Here, we met nice person #3, a man running with his dog on a leash who came to our beach blanket and asked if that was our black Tahoe behind us. He told us a beach patrol deputy was riding along giving people tickets if they weren't parked behind the orange cones at the edge of the dunes. We were just barely past them and he didn't want us to get a ticket. So Ben walks over to the truck and the deputy pulls up. He is nice person #4, who tells him, "No problem, man! Just back your truck up a couple feet and you're good!"
Then we went back to the motel to take showers before our last night out in St. Augustine. There was a bluegrass band playing in the town square and a crowd was gathering. It's a strange thing to hear bluegrass music normally reserved for the Smoky Mountains mingling with centuries old Spanish influenced architecture. It was a very cheerful sound, and people were having the best time listening, drinking wine and eating picnic dinners they brought.
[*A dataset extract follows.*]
[6.778, 4.221, 16.034], [5.898, 6.722, 16.027], [5.002, 9.247, 16.076], [0.537, 10.522, 16.06], [2.365, 5.433, 16.065], [3.218, 2.958, 16.039], [7.664, 1.7, 16.076], [2.756, 9.882, 17.399], [7.238, 8.609, 17.417], [3.68, 7.35, 17.39], [1.879, 1.058, 17.422], [6.328, 11.136, 17.409], [0.98, 3.575, 17.41], [5.455, 2.322, 17.421], [0.104, 6.091, 17.393], [4.568, 4.833, 17.398], [0.531, 10.508, 18.799], [5.006, 9.252, 18.801], [1.435, 7.982, 18.722], [7.678, 1.693, 18.799], [4.115, 0.433, 18.767], [6.79, 4.207, 18.773], [3.206, 2.946, 18.784], [5.899, 6.729, 18.786], [2.331, 5.467, 18.788], [6.351, 11.14, 20.18], [2.77, 9.88, 20.132], [7.236, 8.622, 20.148], [5.455, 2.317, 20.17], [1.88, 1.056, 20.188], [4.549, 4.84, 20.131], [0.982, 3.566, 20.165], [3.656, 7.363, 20.136], [0.106, 6.103, 20.141]]}}], "notes_on_the_results": {"notes": ["in 2 of its 3 cells the two crystals have mixed, so the interface isn't abrupt: the barrier there is that of the mixed layer found, and not of the contact's own crystal and face, and the interface energy includes the heat of that reaction, as far as this thin cell and short search let it go", "the search could add or remove atoms at the chemical potentials given, as if from a reservoir, and the interface energy includes what that gained; had the two crystals been their only source, with pure elements left over or the alloy's proportions shifted, the same cells would give 0.97 J/m², or less if those elements reacted in turn"]}, "run_times": ["structure search with the learned potential PET-MAD, 8 runs (90 to 193 atoms): 600 to 1,173 s each on 16 vCPUs (AMD EPYC).", "r²SCAN relaxation in our DFT code, 3 runs (94 to 186 atoms): 183 to 586 s each on 16 vCPUs (AMD EPYC, Intel Xeon).", "r²SCAN single point in our DFT code (94 atoms): 444 s on 16 vCPUs (AMD EPYC).", "r²SCAN single point in our DFT code, 2 runs (186 atoms): 165 to 168 s each on 60 vCPUs (Intel Xeon)."]}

We had Italian at Pizzalley's Chianti Room, Ben's favorite spot to eat in St. Augustine.
Then we drove to the south end of the city to visit Jason and Laura, our friends who own 2 ice cream shops in SA. Jason had gone home to take care of their kids when we arrived at 9:30, but Laura was there and treading water to keep up with all the customers that kept coming in. We offered to help at one point, but she declined because she is nice person #5.
By closing time at 10 pm, there was no where to sit inside. I guess that's why they've won 'best ice cream shop' in the St. Augustine awards every year since they've opened. That, and the fact that they make a lot of their 200-something flavors in-house. I don't care for ice cream, but this is some of the best stuff I've ever tasted. Ben got carrot cake ice cream and I took a bite. It was very fluffy and... well, creamy and tasted exactly like a mouthful of actual cake.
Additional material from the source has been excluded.